◆ **What is required**: Every record must be copied exactly.

(Stored data)
First-principles data

Formula, Symmetry, System, Theory, Remark, Result, experiment
In2Ba2P2O, I4/mmm, -, BLYP, -, density of states within about 0.2 eV of the Fermi level 0.515 states/eV per atom, -
MgRb2Br2Cl2, I4/mmm, -, r2SCAN meta-GGA, -, hole mass (harmonic mean over directions) 1.962 m_e, -
VHf6Sb2, P-62m, pressure: 1.5 GPa, r2SCAN meta-GGA, -, volume 20.8 Å³/atom, -
Ni2MgB2, I4/mmm, -, DFT (PBEsol), -, volume 9.7 Å³/atom, -
LaTaO4, Cmc21, -, MACE-MPA-0 (machine-learned potential), -, volume 14.1 Å³/atom, volume = 13.63 Å³/atom (diffraction)
GaNaP, C2/m, -, PET-OMat-S (machine-learned potential), -, bulk modulus 37 GPa, -
ordered Ta0.5Nb0.5N, Imm2, -, HSE06@PBE, -, calculated smallest direct gap 1.228 eV, -
PtLi2Cl6, Fm-3m, -, DD-RSH-CAM, -, calculated smallest direct gap 4.384 eV, -
ordered Hf1.5Ti0.5CrSi2, Amm2, [100] axis strained uniaxially by -1%, r2SCAN meta-GGA, -, longest distance from Ti to its first shell of neighbours 2.654 Å; mean transverse strain 0.286 %, -
RaCaScPO6, F-43m, on the lattice of RaCaScSbO6, HSE06 hybrid DFT, doubtful, electron effective mass 1.69 m_e, -
Ba2SnO2S2, P21/m, -, HSE06 hybrid DFT, -, calculated band gap 3.44 eV, -
Ba2BiBr, R-3m, -, DFT (PBEsol), -, lowest optical phonon at the zone centre (negative if imaginary) 62.05 cm⁻¹, -
MnRu5Co6, Cmmm, -, PET-OMat-S (machine-learned potential), -, formation energy 0.14 eV/atom, -
Pt7Ti, Fm-3m, -, optB86b-vdW, doubtful: it includes the strain energy of another functional's geometry, formation energy -0.42 eV/atom, -
ScBi3Sb2S9, P3m1, -, vdW-DF2, -, electron effective mass 0.27 m_e, -
Sn3AlY12, P4/mmm, under +3.38% shear between [110] and [001], TM, -, density of states within about 0.4 eV of the Fermi level 1.310 states/eV per atom, -
rock-salt YN, -, under +1.12% shear between [001] and [110], DSH, -, calculated smallest direct gap 1.602 eV, "unstrained YN (Fm-3m): smallest direct gap = 1.45 eV (powder, optical absorption edge)"
InScS3, P2/m, -, SevenNet-0+D3(BJ) (machine-learned potential), -, volume 25.4 Å³/atom, -
C6F4I2, P21/c, "+2% biaxial strain in the (001) plane, other dimensions held", HSE06+D3, -, calculated smallest direct gap 4.014 eV, -
TiTa2SiC4, P3m1, -, DFT (PBEsol), -, density of states within about 0.2 eV of the Fermi level 0.455 states/eV per atom; shear modulus (Hill average) 61.05 GPa; Young's modulus (Hill average) 166.2 GPa; elastic constant C11 308.9 GPa; elastic constant C12 136.7 GPa; elastic constant C13 171.5 GPa, -
La2MgSiS6, R-3, -, GAM, -, calculated band gap 1.27 eV, -
ordered PtS1.5Te0.5, P-1, -, r²SCAN+D3(BJ), -, formation energy -0.45 eV/atom, -
USbTe, P4/nmm, -, DFT (PBEsol), -, calculated band gap 0.00 eV, "band gap = 0 eV (a metal, no gap)"
TiPdNi4, F-43m, +2.4% uniaxial strain along [001], DFT (PBEsol), -, "density of states within about 0.2 eV of the Fermi level 1.076 states/eV per atom; energy relative to the unstrained cell 4.872 meV/atom; uniaxial stress, positive in tension 5.639 GPa", -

◆ **The completed task**:
First-principles data

Formula, Symmetry, System, Theory, Remark, Result, experiment
In2Ba2P2O, I4/mmm, -, BLYP, -, density of states within about 0.2 eV of the Fermi level 0.515 states/eV per atom, -
MgRb2Br2Cl2, I4/mmm, -, r2SCAN meta-GGA, -, hole mass (harmonic mean over directions) 1.962 m_e, -
VHf6Sb2, P-62m, pressure: 1.5 GPa, r2SCAN meta-GGA, -, volume 20.8 Å³/atom, -
Ni2MgB2, I4/mmm, -, DFT (PBEsol), -, volume 9.7 Å³/atom, -
LaTaO4, Cmc21, -, MACE-MPA-0 (machine-learned potential), -, volume 14.1 Å³/atom, volume = 13.63 Å³/atom (diffraction)
GaNaP, C2/m, -, PET-OMat-S (machine-learned potential), -, bulk modulus 37 GPa, -
ordered Ta0.5Nb0.5N, Imm2, -, HSE06@PBE, -, calculated smallest direct gap 1.228 eV, -
PtLi2Cl6, Fm-3m, -, DD-RSH-CAM, -, calculated smallest direct gap 4.384 eV, -
ordered Hf1.5Ti0.5CrSi2, Amm2, [100] axis strained uniaxially by -1%, r2SCAN meta-GGA, -, longest distance from Ti to its first shell of neighbours 2.654 Å; mean transverse strain 0.286 %, -
RaCaScPO6, F-43m, on the lattice of RaCaScSbO6, HSE06 hybrid DFT, doubtful, electron effective mass 1.69 m_e, -
Ba2SnO2S2, P21/m, -, HSE06 hybrid DFT, -, calculated band gap 3.44 eV, -
Ba2BiBr, R-3m, -, DFT (PBEsol), -, lowest optical phonon at the zone centre (negative if imaginary) 62.05 cm⁻¹, -
MnRu5Co6, Cmmm, -, PET-OMat-S (machine-learned potential), -, formation energy 0.14 eV/atom, -
Pt7Ti, Fm-3m, -, optB86b-vdW, doubtful: it includes the strain energy of another functional's geometry, formation energy -0.42 eV/atom, -
ScBi3Sb2S9, P3m1, -, vdW-DF2, -, electron effective mass 0.27 m_e, -
Sn3AlY12, P4/mmm, under +3.38% shear between [110] and [001], TM, -, density of states within about 0.4 eV of the Fermi level 1.310 states/eV per atom, -
rock-salt YN, -, under +1.12% shear between [001] and [110], DSH, -, calculated smallest direct gap 1.602 eV, "unstrained YN (Fm-3m): smallest direct gap = 1.45 eV (powder, optical absorption edge)"
InScS3, P2/m, -, SevenNet-0+D3(BJ) (machine-learned potential), -, volume 25.4 Å³/atom, -
C6F4I2, P21/c, "+2% biaxial strain in the (001) plane, other dimensions held", HSE06+D3, -, calculated smallest direct gap 4.014 eV, -
TiTa2SiC4, P3m1, -, DFT (PBEsol), -, density of states within about 0.2 eV of the Fermi level 0.455 states/eV per atom; shear modulus (Hill average) 61.05 GPa; Young's modulus (Hill average) 166.2 GPa; elastic constant C11 308.9 GPa; elastic constant C12 136.7 GPa; elastic constant C13 171.5 GPa, -
La2MgSiS6, R-3, -, GAM, -, calculated band gap 1.27 eV, -
ordered PtS1.5Te0.5, P-1, -, r²SCAN+D3(BJ), -, formation energy -0.45 eV/atom, -
USbTe, P4/nmm, -, DFT (PBEsol), -, calculated band gap 0.00 eV, "band gap = 0 eV (a metal, no gap)"
TiPdNi4, F-43m, +2.4% uniaxial strain along [001], DFT (PBEsol), -, "density of states within about 0.2 eV of the Fermi level 1.076 states/eV per atom; energy relative to the unstrained cell 4.872 meV/atom; uniaxial stress, positive in tension 5.639 GPa", -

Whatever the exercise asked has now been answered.